__PROBLEM DETAILS__. Given the records below, would you repeat exactly the lines that begin at the one containing "GeSb2Se4, ultrathin sheet, +1%" and end at the one containing "ordered Al0.5In1.5SbBi (Fmm2, No.", inclusive?

BEGIN

Simulation summary

hexagonal SrTa4O11 (P6322, #182), (10-10) slab, outermost layer 2 O, subsurface 2 O and 2 Ta, from the bulk band edges
functional: r²SCAN
valence band maximum below the vacuum level: 7.1 eV

tetragonal Cu4TiS4 (I-42m, #121), (001) slab, outermost layer Cu, subsurface 2 S, from the bulk band edges
functional: HSE
valence band maximum below the vacuum level: 6.8 eV

monoclinic zinc metaborate (ZnB2O4) (C2/c, #15), (010) slab, outermost layer Zn, subsurface 2 O, from the bulk band edges
functional: HSE
valence band maximum below the vacuum level: 8.0 eV

Y2S3 (Pnma), (100) surface, ending in S over Y and S, from the bulk band edges
functional: r²SCAN
valence band maximum below the vacuum level: 5.7 eV

monoclinic Cu2ZnSiTe3S (Cm, #8), (11-1) slab, outermost layer Te, subsurface Si, from the bulk band edges
functional: HSE
valence band maximum below the vacuum level: 5.5 eV

monoclinic Y(SeO3)F (P21/m, #11), (001) slab, outermost layer YF, subsurface 2 O, from the bulk band edges
functional: HSE
valence band maximum below the vacuum level: 6.6 eV

rhombohedral Ba7Zr(BO3)6 (R-3, #148), (10-11) slab, outermost layer Ba, subsurface 2 O, from the bulk band edges
functional: HSE
valence band maximum below the vacuum level: 4.9 eV

orthorhombic MnPt3O6 (Cmmm, #65), (100) slab, outermost layer a half layer of Pt, subsurface 2 O, from the bulk band edges
functional: HSE
valence band maximum below the vacuum level: 5.9 eV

r2SCAN gives the (1 0 0) surface plane of irarsite (IrAsS) (space group P2<sub>1</sub>3) an E<sub>surf</sub> of 1.5 J m-2.
r2SCAN gives Ca5V3O13 (space group P63/m) a maximum local magnetic moment of 0.88 Bohr magnetons, a magnetic polarization J of 0.00 T and an energy of the lowest non-ferromagnetic order relative to the ferromagnetic state of -12 meV per magnetic atom.
GW (G0W0 from r2SCAN) predicts that SiSe (space group Cmc2<sub>1</sub>) (start: r²SCAN) has a calculated band gap of 1.3 eV.
r2SCAN+rVV10 predicts that GeSi<sub>2</sub>As<sub>3</sub> (space group P6<sub>3</sub>/mcm) has a cell volume per atom of 23 Å3/atom.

hexagonal diamond silicon by DFT-LDA → average volume per atom 19.7 Å3/atom [experiment: Si (Fd-3m): volume 20.02 Å³/atom (diffraction)]
potassium hexafluoroplatinate(IV) (P-3m1, No. 164) by GGA-PBE (remark: doubtful) → softest optical mode frequency at q = 0 (negative if unstable) 13.61 cm^-1
ordered KCl0.5Br0.5 (P4/mmm, No. 123) by PBE+D3 → average volume per atom 35.1 Å3/atom
ordered Ba0.5Ca0.5HfO3 (P4/mmm, No. 123) by PET-OMat-S (machine-learned potential) (remark: without LO-TO splitting) → highest Γ-point phonon frequency 806 cm^-1
Zr2Nb3C2N3 (R3m, No. 160), at 6 GPa by GGA-PBEsol → electronic density of states near the Fermi level (within about 0.2 eV) 0.325 states/eV per atom
CaTiCd4Sb4 (P2/m, No. 10) by RPBE (remark: doubtful) → electronic density of states near the Fermi level (within about 0.2 eV) 0.429 states/eV per atom
CsKMgSe2 (P-4m2, No. 115) by GGA-PBEsol → bulk modulus K 25 GPa
GaAl2As3 (Imm2) by mBJ → reciprocal of the direction-averaged inverse hole effective mass 0.266 m_e
VNbS4 (Cmmm, No. 65), at 2 GPa by rSCAN → electronic density of states near the Fermi level (within about 0.2 eV) 0.615 states/eV per atom
α-Ga2O3 (R-3c) by AM05 → me* 0.23 m_e [experiment: Ga2O3 (alpha (corundum, rhombohedral), R-3c): electron mass 0.316 m_e (film, along c, infrared ellipsometry)]
GeSb2Se4, ultrathin sheet, +1% uniaxial strain in its plane, at right angles to a shortest lattice vector by rev-vdW-DF2 (remark: doubtful) → EA 5.03 eV
copper aluminum oxide (R3m, No. 160) by SevenNet-l3i5 (machine-learned potential) (remark: doubtful: the cell is unstable against strain in DFT) → elastic stiffness coefficient c44 8.31 GPa
ordered Al0.5In1.5SbBi (Fmm2, No. 42), +2% uniaxial strain along [010], other dimensions held by GGA-PBE → electronic density of states near the Fermi level (within about 0.2 eV) 0.326 states/eV per atom, strain energy per atom 1.877 meV/atom, σ (uniaxial, tension positive) 0.989 GPa
octalithium stannate (P6_3cm, No. 185) by rigid-ion Morse (force field) → elastic stiffness coefficient c44 25.89 GPa, Poisson's ratio from the Hill-averaged bulk and shear moduli 0.403, polycrystalline P-wave velocity 6.641 km s⁻¹, polycrystalline shear wave velocity 2.683 km s⁻¹, elastic-constant Debye temperature TD 418.4 K
FeGeSiO6 (P2, No. 3) by DFT-LDA → ⟨d⟩ from the Fe site to its 4 NNs 1.741 Å
SrAl4 (I4/mmm, No. 139) by GGA-PBEsol → electronic density of states near the Fermi level (within about 0.2 eV) 0.261 states/eV per atom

END

__WORKED SOLUTION__.
GeSb2Se4, ultrathin sheet, +1% uniaxial strain in its plane, at right angles to a shortest lattice vector by rev-vdW-DF2 (remark: doubtful) → EA 5.03 eV
copper aluminum oxide (R3m, No. 160) by SevenNet-l3i5 (machine-learned potential) (remark: doubtful: the cell is unstable against strain in DFT) → elastic stiffness coefficient c44 8.31 GPa
ordered Al0.5In1.5SbBi (Fmm2, No. 42), +2% uniaxial strain along [010], other dimensions held by GGA-PBE → electronic density of states near the Fermi level (within about 0.2 eV) 0.326 states/eV per atom, strain energy per atom 1.877 meV/atom, σ (uniaxial, tension positive) 0.989 GPa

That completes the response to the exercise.